A newly published energy standard for data centers features a performance based approach that is more flexible and accommodating of innovative changes that rapidly occur in design, construction and operations in that industry.
ANSI/ASHRAE Standard 90.4-2016, Energy Standard for Data Centers, establishes the minimum energy efficiency requirements of data centers for design and construction, for creation of a plan for operation and maintenance and for utilization of on-site or off-site renewable energy resources.
“We worked very hard to craft this standard in a manner that does not stifle innovation in the data center industry while simultaneously offering criteria to help ensure energy savings,” said Ron Jarnagin, chair of the 90.4 committee. “It is important to keep in mind that data centers are mission critical facilities where risk management is the primary concern.”
Jarnagin noted that high plug loads and rapidly advancing IT technology make data center applications significantly different from their commercial building counterparts. Standard 90.4 specifically addresses the unique energy requirements of data centers.
It is a performance-based design standard that offers the design components for mechanical load (MLC) and electrical loss (ELC).
Calculations of the MLC and ELC are made and then compared to the maximum allowable values shown in the standard based on climate zones.
Compliance with Standard 90.4 is achieved when the calculated values do not exceed the values contained in the standard. An alternative compliance path is provided that allows tradeoffs between the MLC and ELC.
The Standards Committee, which has oversight of all ASHRAE standards, will work together with the chairs of Standard 90.4 and ANSI/ASHRAE/IES Standard 90.1, Energy Standard for Buildings Except Low-Rise Residential Buildings, to remove data centers from Standard 90.1. Standard 90.4 already refers users to Standard 90.1 for requirements on lighting, service water heating and the building envelope.

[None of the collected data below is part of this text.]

crystal  theory  remark  unrelaxed work of separation [J/m²]
largely disordered Re3Ca on amorphous HfO2  ML-r²SCAN  a learned potential made the glass  3.91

A fitted model's guesses for real and hypothetical materials:

ReLa₃O₈ [R3] / ML-r²SCAN / VB1–VB2 splitting: 0.007 eV
Rb3LaAc2Te6 [C2/m] / ML-r2SCAN+rVV10 / VB1–VB2 splitting: 0.002 eV
KSrInBr6 [P-31c] / ML-r²SCAN / VB1–VB2 splitting: 0.000 eV
ZrNa₂S₃ [C2/m] / ML-r²SCAN / VB1–VB2 splitting: 0.002 eV
TlNa₅I₆ [C2/m] / ML-r2SCAN+rVV10 / VB1–VB2 splitting: 0.489 eV
WBiO₄Br [P1̄] / ML-r²SCAN / VB1–VB2 splitting: 0.203 eV
AlAsBr₆ [Pnma] / ML-r2SCAN+rVV10 / VB1–VB2 splitting: 0.000 eV
SnCsAsF₆ [P3] / ML-r²SCAN / VB1–VB2 splitting: 1.494 eV
Sn₃Sc₄Ca₃Se₆O₆ [P2₁/c] / ML-r2SCAN+rVV10 / VB1–VB2 splitting: 0.272 eV
Rb₄K₂Cs₄I₅Cl₅ [P3] / ML-r2SCAN+rVV10 / VB1–VB2 splitting: 0.001 eV
PbInBrCl₂ [P1] / ML-r2SCAN+rVV10 / VB1–VB2 splitting: 0.616 eV
ZnTl₂I₄ [P2₁] / ML-r2SCAN+rVV10 / VB1–VB2 splitting: 0.017 eV
NaHFCl [Ama2] / ML-r2SCAN+rVV10 / VB1–VB2 splitting: 0.012 eV
La2VP3O13 [C2/c] / ML-r²SCAN / VB1–VB2 splitting: 0.004 eV
YbCsBr₃ [Pm3̄m] / ML-r2SCAN+rVV10 / VB1–VB2 splitting: 0.000 eV
BiGaO₄ [I4₁22] / ML-r²SCAN / VB1–VB2 splitting: 0.018 eV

Estimates, from a fitted model

# ML-estimated volume per atom [Å³ per atom]; ML-estimated θ_D [K]
DyNi₂Sn = 16.9, 290
LiH$_4$Se$_4$SO$_6$F$_3$ = 14.2, 220
SrCrGe$_2$H$_6$NO$_5$ = 11.1, 370
Ta$_2$SMn$_3$ = 13.6, 360
Lu$_2$GeSO$_4$ = 14.1, 350
SrSi$_6$Te$_8$F$_4$ = 28, 170
FeC$_4$Cl$_2$O$_4$ = 18.5, 220
RbCu$_2$Ge (Fm$\bar{3}$m, no. 225) = 24, 190
Sr$_3$CrInO$_6$ = 13.8, 430
Ca2P3GaO11 = 11.9, 510
Sr$_4$Mg$_3$Al$_4$Mo$_2$O$_{19}$ = 13.3, 490
BiH6C3S2I2As = 18.5, 150
Lu2CuTe2Mo2O14 (P-1) = 13.9, 310
Cs$_2$Co$_2$As$_2$C$_8$O$_{13}$ = 17.4, 260
K$_2$RhO$_3$ = 16.9, 270
Cd$_4$Ga$_4$SnS$_{12}$ = 23, 250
{"compound": "TlCuNpS₃", "space_group": "Cmcm, #63", "method": "ML-r2SCAN+rVV10", "mean κ_lat at 300 K with no phonon–isotope scattering (r2SCAN phonon BTE) [W/m·K]": 1.61}
{"compound": "ZnSiSe₃", "space_group": "I4̄2d, #122", "system": "temperature: 300", "method": "ML-r2SCAN+rVV10", "mean κ_lat at 300 K with no phonon–isotope scattering (r2SCAN phonon BTE) [W/m·K]": 6.3}
{"compound": "La₃BeCrSe₇", "space_group": "P6₃, #173", "system": "for T = 300 K", "method": "ML-r2SCAN", "κ_lat without phonon-isotope scattering [W/m·K]": 1.58}
{"compound": "GaTa₃N₆", "space_group": "C2, #5", "system": "temperature: 300", "method": "ML-r2SCAN", "mean κ_lat at 300 K with no phonon–isotope scattering (r2SCAN phonon BTE) [W/m·K]": 8.4}
{"compound": "Sm₂SeTe₂", "space_group": "C2/m, #12", "method": "ML-r2SCAN+rVV10", "mean κ_lat at 300 K with no phonon–isotope scattering (r2SCAN phonon BTE) [W/m·K]": 2.42}
{"compound": "Ca₃CoO₄", "space_group": "Pmmm, #47", "system": "for T = 300 K", "method": "ML-r2SCAN", "κ_lat without phonon-isotope scattering [W/m·K]": 7.4}
{"compound": "Sr3Al2O6", "space_group": "C2/c", "system": "at 300 K", "method": "ML-r2SCAN", "κ_lat without phonon-isotope scattering [W/m·K]": 2.22}
{"compound": "Na₇SbO₆", "space_group": "R3, #146", "method": "ML-r2SCAN", "mean κ_lat at 300 K with no phonon–isotope scattering (r2SCAN phonon BTE) [W/m·K]": 2.67}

# Predictions of a model fitted to DFT for known or invented materials

ML-r²SCAN with HSE06 band edges gives Pr on Ag's site in AgIn5S8 (space group F-43m) (remark: further charges may be stable; 4f levels left out) a donor level (+/0) above Ev of 0.92 eV. ML-r²SCAN+rVV10 with HSE06 band edges predicts that a F atom occupying a Se lattice site in MgSe (space group P63mc) (remark: further charges may be stable) has a donor level (+/0) above Ev of 2.95 eV. ML-DFT-HSE06 predicts that an As antisite on the Al site in AlGaAs2 (space group I-42d) (remark: further charges may be stable) has a donor level (+/0) above Ev of 1.01 eV. ML-r²SCAN with HSE06 band edges gives a Ce atom occupying an Y lattice site in Mo3Y2O12 (space group Pba2) (remark: further charges may be stable) a donor level (+/0) above Ev of 2.74 eV. ML-DFT-HSE06 gives F on Te's site in Sb2TeS2 (space group R3m) (remark: further charges may be stable) a donor level (+/0) above Ev of 0.96 eV. ML-DFT-HSE06 gives a Ru atom occupying a Ti lattice site in Ti3Sn2O8 (space group C2/m) (remark: further charges may be stable) a donor level (+/0) above Ev of 0.29 eV. ML-DD-RSH-CAM predicts that a F self-interstitial in TaGaF6 (space group Ia-3) (remark: further charges may be stable) has a donor level (+/0) above Ev of 2.12 eV. ML-r²SCAN+rVV10 with HSE06 band edges predicts that an In atom occupying a Mn lattice site in MnMg4Se5 (space group C2/m) (remark: further charges may be stable) has a donor level (+/0) above Ev of 1.68 eV.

Other requirements in Standard 90.4 include:
- A sample compliance checklist
- Diagrams to illustrate compliance
- Sample calculations
Jarnagin noted that industry input is vital as the standard moves forward. The standard now is under a continuous maintenance process that allows changes to be made through an addenda to the standard. This process will allow for frequent changes as needed to keep pace with the rapidly changing technologies in the industry, he said.